P+Q or dual parity in detail


Recommended Posts

There were many discussions on the forum in pre-release state but now that it's released, how is it performing?

I have been browsing the wiki for some minutes now and I couldn't find any info on this new feature.

 

http://www.lime-technology.com/wiki/index.php/UnRAID_Manual_6#Parity-Protected_Array

http://lime-technology.com/wiki/index.php/FAQ#How_does_parity_work.3F

 

Actually I found this:

P (Parity1) is calculated like this: P = d1 + d2 + ... + dn

Q (Parity2) is calculated like this: Q = d12 + d22 + ... + dn2

 

But what about the facts?

 

Requirements:

File system?

CPU power?

Comparison to only P-parity?

 

New behavior:

Having drives spinning all the time?

During read?

During write?

 

Adding the Q-drive? Rebuild necessary?

Remove Q-drive? Rebuild of P-drive necessary?
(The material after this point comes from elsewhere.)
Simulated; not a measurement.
{"material": "amorphous SiO₂/largely crystalline HfO₂ with an oxide layer of 75% Ta and 25% Mg", "family": "dipole layers between amorphous silica and largely crystalline hafnia", "design": {"dopant": "Mg", "codopant": "Ta", "share": 75}, "added_cations_1e14_per_cm2": {"Mg": 1.81, "Ta": 5.44}, "method": "Learned potentials made this structure. NEP89 quenched the two films, and PET-MAD relaxed them, and then, with every mass set to 25 u, melted the middle of the stack at 5000 K, held it at 3200 K for 4.5 ps, cooled it to 1400 K in 9 ps and then to 100 K, and relaxed it. r²SCAN at 500 eV (PAW, Γ point, dipole correction) then relaxed it for up to 12 steps, towards 0.12 eV/Å. Atoms tagged 0 stayed where the potentials put them, and those tagged 2 moved as one body. The undoped stacks' and crystalline oxides' values were calculated beforehand in the DFT code, with the same PAW files. A threshold shift is the vacuum step of a blank, which is the same stack with a layer of HfO₂, less this stack's.", "check_against_measurements": "This method missed its check: for six elements, differences between mean shifts were 0.32 V off, where 0.25 was allowed and predicting no change gives 0.44. That supports a large change's direction, and not its size. The other quantities are unchecked.", "limits": "There is no silicon channel, gate metal or fixed charge, and the layer was put at the interface by hand. The potentials have no explicit long-range electrostatics. PET-MAD's energies favour large dipoles more than r²SCAN's do, so it probably exaggerates differences between layers. The slab's free faces can set its gap. The melt's height is fixed by an assumed volume for each oxide, which the added thickness mostly repeats.", "note": "This is one small glass. Its step scatters from glass to glass by 0.6 to 1.2 V, depending on the layer, so only the mean of many is a prediction. A state's shares are as the DFT code divides it among the atoms, and another division would give other shares.", "zero_of_the_shifts": "The blank only adds HfO₂ to HfO₂, which should shift nothing, yet its vacuum step lies 0.26 ± 0.05 V from that of the stack with no layer, for an unknown cause. So the zero of these shifts is unsure by about that much, and those from the blank were mostly more negative than the measured ones. This layer's mean shift is negative from the blank and positive from the stack with no layer, so the calculation doesn't show which way it moves a threshold.", "threshold_shift_of_all_cells_V": {"mean": -0.148, "standard_error": 0.067, "cells": 127, "mean_from_the_stack_with_no_layer": 0.116}, "r2SCAN": {"vacuum_step_hafnia_less_silica_eV": -0.022, "slab_gap_eV": 4.032, "highest_filled_state_shares": {"O": 0.95, "Si": 0.0, "Hf": 0.05, "Ta": 0.0, "Mg": 0.0}, "lowest_empty_state_shares": {"O": 0.33, "Si": 0.01, "Hf": 0.06, "Ta": 0.6, "Mg": 0.01}, "threshold_shift_V": -0.432, "largest_force_left_eV_per_angstrom": 0.096, "dopants": {"Mg": {"effective_coordination_number": 4.59, "oxygen_bond_angstrom": 2.04, "share_of_its_oxygens_on_Si": 0.3, "share_of_its_oxygens_on_Hf": 0.7}, "Ta": {"effective_coordination_number": 5.0, "oxygen_bond_angstrom": 1.944, "share_of_its_oxygens_on_Si": 0.21, "share_of_its_oxygens_on_Hf": 0.75}}, "Si_O_Si_bridges": 44, "oxygens_on_one_Si": 8, "O_O_bonds": 0}, "structure_from_the_learned_potentials": {"cell_angstrom": [10.5, 10.5, 30.0], "elements": "O O Si Si Si O O O Si O O Si O O Si O Si O Si Si O O O O O Si O Si O O O O Si O Si Si O O Si O O O O Si O O O O O O Si O O Si O O O O O O Si O Si O Si Si O O O Si Si O O O O O O O Hf O O Hf O Hf O Hf Hf O Hf O Hf Hf O O Hf O O O Hf O O O O O O Hf O O Hf O O Hf O O Hf O Hf O Hf O Hf Hf Hf O Hf O Hf O O O Hf O O O O O O O O O Hf O O Hf Ta O O O Ta O O O O Ta O O Mg O Mg O O O Ta Ta O O Ta O O", "tags": "1110001110011001101110100001111000000010001001111010111100111110101110002211112111212211122112112221222112211121111121111221221112121211221111121111111111111111111111111", "positions_angstrom": [[5.644, 8.833, 10.827], [8.794, 0.737, 11.119], [0.89, 6.107, 11.356], [5.177, 0.056, 7.181], [10.236, 8.836, 7.567], [8.065, 0.122, 8.88], [3.856, 2.959, 12.43], [1.182, 10.184, 11.045], [8.014, 1.065, 12.527], [1.141, 4.42, 7.961], [4.697, 5.555, 6.001], [2.23, 3.119, 12.108], [7.312, 10.206, 13.086], [2.021, 5.082, 5.596], [1.091, 3.98, 6.394], [1.48, 7.483, 12.002], [3.932, 8.319, 13.844], [6.965, 6.523, 7.144], [9.005, 9.986, 10.056], [4.851, 4.818, 9.801], [1.14, 6.289, 9.77], [5.476, 10.496, 8.744], [8.05, 6.779, 9.526], [4.266, 1.364, 6.782], [8.49, 2.088, 7.152], [3.159, 6.142, 6.126], [2.283, 10.496, 5.811], [4.979, 10.194, 10.229], [1.622, 4.71, 11.87], [2.06, 2.103, 10.796], [5.114, 6.266, 10.482], [9.384, 10.019, 6.771], [2.674, 8.983, 6.324], [4.204, 9.258, 6.902], [2.622, 1.268, 6.794], [8.585, 3.684, 6.808], [8.774, 4.814, 7.988], [2.877, 6.382, 7.714], [2.153, 0.646, 10.024], [6.706, 0.15, 6.575], [2.934, 7.616, 5.443], [1.292, 8.655, 7.156], [6.211, 3.277, 17.124], [8.154, 0.487, 7.302], [1.854, 2.555, 6.216], [8.732, 8.735, 11.066], [3.239, 4.663, 9.619], [8.978, 9.488, 15.096], [5.545, 3.648, 10.684], [9.471, 7.399, 7.374], [5.318, 2.474, 11.778], [7.084, 4.106, 6.217], [7.218, 6.858, 11.964], [10.261, 8.623, 14.68], [5.212, 0.996, 11.143], [3.085, 7.4, 14.872], [10.009, 3.853, 5.962], [5.543, 4.683, 8.364], [3.024, 9.302, 12.895], [9.754, 6.205, 11.506], [8.524, 7.141, 11.007], [8.52, 5.817, 16.284], [1.534, 9.121, 12.268], [2.164, 1.002, 8.354], [5.681, 7.353, 11.524], [2.068, 5.464, 8.777], [10.008, 7.091, 14.161], [3.38, 10.096, 10.128], [9.204, 1.586, 13.5], [8.352, 6.4, 8.007], [6.032, 5.204, 6.891], [10.206, 9.215, 9.148], [9.43, 3.506, 22.913], [1.924, 10.367, 22.294], [10.01, 1.968, 21.121], [4.96, 9.383, 14.59], [3.681, 2.334, 17.784], [6.775, 4.436, 14.5], [3.367, 8.767, 22.743], [8.529, 8.079, 18.263], [7.157, 7.494, 14.709], [10.445, 8.571, 18.023], [10.009, 8.85, 24.557], [6.05, 3.863, 21.739], [1.955, 1.772, 24.219], [3.136, 1.73, 22.556], [9.192, 1.973, 17.673], [5.009, 5.856, 21.726], [4.48, 0.356, 16.034], [4.184, 3.549, 22.709], [8.742, 1.587, 22.708], [0.685, 0.347, 20.603], [1.639, 3.786, 18.473], [6.866, 4.923, 23.453], [6.057, 10.451, 21.573], [0.381, 4.682, 15.47], [9.821, 7.2, 22.672], [7.268, 7.913, 24.484], [5.992, 6.787, 23.532], [2.146, 1.908, 20.8], [9.935, 10.342, 22.418], [1.56, 3.722, 22.419], [2.036, 8.818, 24.373], [6.826, 2.043, 21.954], [4.813, 7.367, 12.869], [0.682, 7.093, 24.133], [1.778, 6.982, 22.434], [5.32, 3.719, 19.945], [5.874, 7.029, 20.337], [10.299, 5.34, 20.812], [1.948, 5.197, 24.442], [5.432, 2.197, 18.783], [9.366, 4.258, 13.542], [2.159, 0.077, 18.838], [7.424, 9.922, 18.592], [2.07, 7.844, 18.509], [8.775, 5.41, 22.674], [6.724, 0.699, 15.587], [0.876, 3.557, 20.472], [6.985, 6.179, 18.944], [1.407, 6.953, 20.32], [3.079, 5.343, 22.733], [0.567, 3.555, 24.113], [3.063, 8.442, 20.79], [8.438, 8.71, 23.079], [9.951, 1.59, 24.401], [3.809, 9.323, 19.03], [0.067, 6.366, 18.405], [5.242, 0.222, 17.903], [7.435, 0.003, 23.077], [7.086, 6.941, 17.059], [9.971, 5.381, 24.454], [4.755, 0.878, 20.324], [5.452, 8.558, 22.295], [7.445, 7.134, 21.944], [0.257, 8.877, 20.04], [3.997, 6.933, 23.794], [4.363, 0.191, 22.981], [7.459, 1.511, 18.61], [8.584, 2.616, 15.793], [8.271, 5.81, 14.348], [5.784, 8.983, 19.738], [7.766, 4.633, 21.05], [0.743, 10.44, 24.007], [10.194, 2.921, 14.47], [9.393, 10.398, 17.808], [2.485, 0.638, 16.173], [7.821, 10.069, 20.544], [1.968, 1.659, 17.654], [4.389, 7.112, 18.868], [2.418, 5.271, 20.643], [0.6, 8.341, 16.055], [3.791, 8.939, 16.981], [7.104, 9.441, 14.855], [4.788, 2.119, 15.066], [2.16, 5.816, 16.758], [8.719, 5.346, 19.506], [0.503, 9.426, 13.479], [1.314, 6.461, 15.026], [1.317, 2.681, 13.393], [6.771, 2.239, 12.596], [0.356, 1.711, 18.926], [3.581, 7.056, 17.091], [0.499, 4.798, 17.377], [0.491, 2.376, 16.437], [5.21, 6.364, 16.526], [6.52, 2.809, 15.41], [9.474, 3.934, 18.308], [6.736, 8.927, 16.78]]}, "structure_after_r2SCAN": {"cell_angstrom": [10.5, 10.5, 30.0], "elements": "O O Si Si Si O O O Si O O Si O O Si O Si O Si Si O O O O O Si O Si O O O O Si O Si Si O O Si O O O O Si O O O O O O Si O O Si O O O O O O Si O Si O Si Si O O O Si Si O O O O O O O Hf O O Hf O Hf O Hf Hf O Hf O Hf Hf O O Hf O O O Hf O O O O O O Hf O O Hf O O Hf O O Hf O Hf O Hf O Hf Hf Hf O Hf O Hf O O O Hf O O O O O O O O O Hf O O Hf Ta O O O Ta O O O O Ta O O Mg O Mg O O O Ta Ta O O Ta O O", "tags": "1110001110011001101110100001111000000010001001111010111100111110101110002211112111212211122112112221222112211121111121111221221112121211221111121111111111111111111111111", "positions_angstrom": [[5.653, 8.933, 10.835], [8.834, 0.826, 11.076], [0.872, 6.21, 11.306], [5.177, 0.056, 7.181], [10.236, 8.836, 7.567], [8.065, 0.122, 8.88], [3.834, 3.053, 12.355], [1.127, 10.28, 10.956], [8.04, 1.223, 12.468], [1.141, 4.42, 7.961], [4.697, 5.555, 6.001], [2.209, 3.238, 12.068], [7.311, 10.375, 12.999], [2.021, 5.082, 5.596], [1.091, 3.98, 6.394], [1.426, 7.603, 11.95], [3.903, 8.499, 13.737], [6.965, 6.523, 7.144], [9.031, 10.038, 10.059], [4.855, 4.903, 9.795], [1.141, 6.35, 9.717], [5.476, 10.496, 8.744], [8.026, 6.819, 9.51], [4.266, 1.364, 6.782], [8.49, 2.088, 7.152], [3.159, 6.142, 6.126], [2.283, 10.496, 5.811], [4.985, 10.289, 10.245], [1.626, 4.833, 11.81], [2.023, 2.203, 10.764], [5.096, 6.381, 10.413], [9.384, 10.019, 6.771], [2.674, 8.983, 6.324], [4.204, 9.258, 6.902], [2.622, 1.268, 6.794], [8.585, 3.684, 6.808], [8.774, 4.814, 7.988], [2.877, 6.382, 7.714], [2.145, 0.74, 10.022], [6.706, 0.15, 6.575], [2.934, 7.616, 5.443], [1.292, 8.655, 7.156], [6.148, 3.622, 16.949], [8.154, 0.487, 7.302], [1.854, 2.555, 6.216], [8.719, 8.798, 11.064], [3.246, 4.694, 9.621], [8.916, 9.738, 15.043], [5.578, 3.788, 10.704], [9.471, 7.399, 7.374], [5.324, 2.592, 11.758], [7.084, 4.106, 6.217], [7.188, 6.937, 11.94], [10.173, 8.86, 14.587], [5.259, 1.128, 11.083], [3.03, 7.63, 14.779], [10.009, 3.853, 5.962], [5.543, 4.683, 8.364], [2.97, 9.449, 12.788], [9.743, 6.284, 11.447], [8.501, 7.207, 10.986], [8.375, 6.062, 16.242], [1.475, 9.243, 12.196], [2.164, 1.002, 8.354], [5.657, 7.442, 11.492], [2.068, 5.464, 8.777], [9.885, 7.342, 14.065], [3.388, 10.22, 10.175], [9.212, 1.787, 13.424], [8.352, 6.4, 8.007], [6.032, 5.204, 6.891], [10.206, 9.215, 9.148], [9.46, 3.916, 22.773], [1.954, 10.776, 22.155], [10.006, 2.361, 20.976], [4.924, 9.592, 14.423], [3.57, 2.863, 17.799], [6.694, 4.676, 14.311], [3.396, 9.177, 22.603], [8.486, 8.451, 18.084], [7.09, 7.739, 14.648], [10.405, 8.923, 17.896], [10.038, 9.26, 24.418], [6.089, 4.277, 21.588], [1.984, 2.182, 24.08], [3.165, 2.14, 22.417], [9.138, 2.312, 17.573], [5.031, 6.272, 21.599], [4.423, 0.6, 15.872], [4.214, 3.958, 22.569], [8.771, 1.997, 22.569], [0.69, 0.721, 20.479], [1.508, 4.185, 18.391], [6.895, 5.333, 23.314], [6.068, 10.912, 21.461], [0.256, 5.01, 15.344], [9.85, 7.61, 22.532], [7.297, 8.323, 24.344], [6.022, 7.197, 23.393], [2.129, 2.314, 20.66], [9.965, 10.752, 22.278], [1.589, 4.132, 22.28], [2.065, 9.228, 24.233], [6.873, 2.464, 21.835], [4.746, 7.467, 12.806], [0.711, 7.503, 23.993], [1.808, 7.392, 22.294], [5.428, 4.196, 19.764], [5.817, 7.527, 20.256], [10.33, 5.76, 20.678], [1.977, 5.607, 24.302], [5.367, 2.632, 18.666], [9.29, 4.479, 13.437], [2.148, 0.449, 18.732], [7.415, 10.266, 18.476], [2.046, 8.156, 18.371], [8.804, 5.82, 22.534], [6.643, 0.964, 15.45], [0.834, 3.921, 20.379], [6.96, 6.627, 18.912], [1.391, 7.299, 20.221], [3.108, 5.753, 22.594], [0.596, 3.965, 23.974], [3.104, 8.834, 20.65], [8.467, 9.12, 22.94], [9.98, 2.0, 24.261], [3.755, 9.653, 18.833], [-0.034, 6.731, 18.262], [5.033, 0.642, 17.764], [7.464, 0.413, 22.937], [6.965, 7.245, 16.997], [10.001, 5.791, 24.314], [4.808, 1.471, 20.297], [5.481, 8.968, 22.156], [7.465, 7.546, 21.804], [0.252, 9.258, 19.888], [4.026, 7.343, 23.655], [4.392, 0.601, 22.841], [7.381, 1.833, 18.437], [8.52, 2.894, 15.674], [8.188, 6.03, 14.302], [5.715, 9.48, 19.611], [7.833, 5.002, 20.93], [0.772, 10.85, 23.867], [10.137, 3.181, 14.392], [9.373, 10.751, 17.671], [2.478, 1.06, 16.094], [7.833, 10.417, 20.407], [1.942, 2.061, 17.577], [4.409, 7.547, 18.702], [2.465, 5.691, 20.502], [0.557, 8.589, 15.927], [3.689, 9.245, 16.779], [7.039, 9.674, 14.78], [4.72, 2.39, 14.924], [2.069, 6.108, 16.649], [8.701, 5.764, 19.384], [0.438, 9.616, 13.373], [1.244, 6.724, 14.906], [1.29, 2.865, 13.356], [6.78, 2.382, 12.561], [0.315, 2.05, 18.799], [3.49, 7.352, 16.954], [0.366, 5.148, 17.265], [0.433, 2.752, 16.346], [5.124, 6.623, 16.436], [6.445, 3.073, 15.266], [9.372, 4.268, 18.22], [6.585, 9.243, 16.695]]}, "run_times": ["melt and quench of 2 cells with the learned potential PET-MAD, 64 runs (169 atoms): 2,224 to 4,476 s each on 4 vCPUs (AMD EPYC, Intel Xeon).", "r²SCAN relaxation, 128 runs (169 atoms): 119 to 1,225 s each on 16 vCPUs (AMD EPYC, Intel Xeon).", "HSE06 single point, 4 runs (169 atoms): 440 to 830 s each on 16 vCPUs (AMD EPYC, Intel Xeon)."]}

Will a parity error be traced back/reported to the drive that caused it?

 

Anything else that is worth mentioning?

 

I consider this feature an USP or at least special considering the competition and

therefore it should be highlighted and explained more in detail.

Link to comment

But what about the facts?

 

Requirements:

File system?

CPU power?

Comparison to only P-parity?

File system independent

Most users have reported little change although there seem to be some exceptions.

Not quite sure what you mean by comparison to only P-parity other than you get protected against 2 disks failing.

 

New behavior:

Having drives spinning all the time?

During read?

During write?

No difference in drives spinning compared to single parity.

 

Adding the Q-drive? Rebuild necessary?

Remove Q-drive? Rebuild of P-drive necessary?

Will a parity error be traced back/reported to the drive that caused it?

Adding Q drive and then parity needs building on it (as it did for P parity)

Removing Q drive possible at any time - just reverts to single disk protection

No tracing of disk causing parity error.    Far to compute heavy to be practical.

 

Anything else that is worth mentioning?

Not really.

It does introduce one restriction in that position of data drives is now relevant to maintain parity, so you can no longer shuffle them after a New config and maintain parity as was possible with P parity.

 

For most users it is just an additional parity disk to provide protection against 2 disks failing simultaneously with nothing much else to think about.

Link to comment

It does introduce one restriction in that position of data drives is now relevant to maintain parity, so you can no longer shuffle them after a New config and maintain parity as was possible with P parity.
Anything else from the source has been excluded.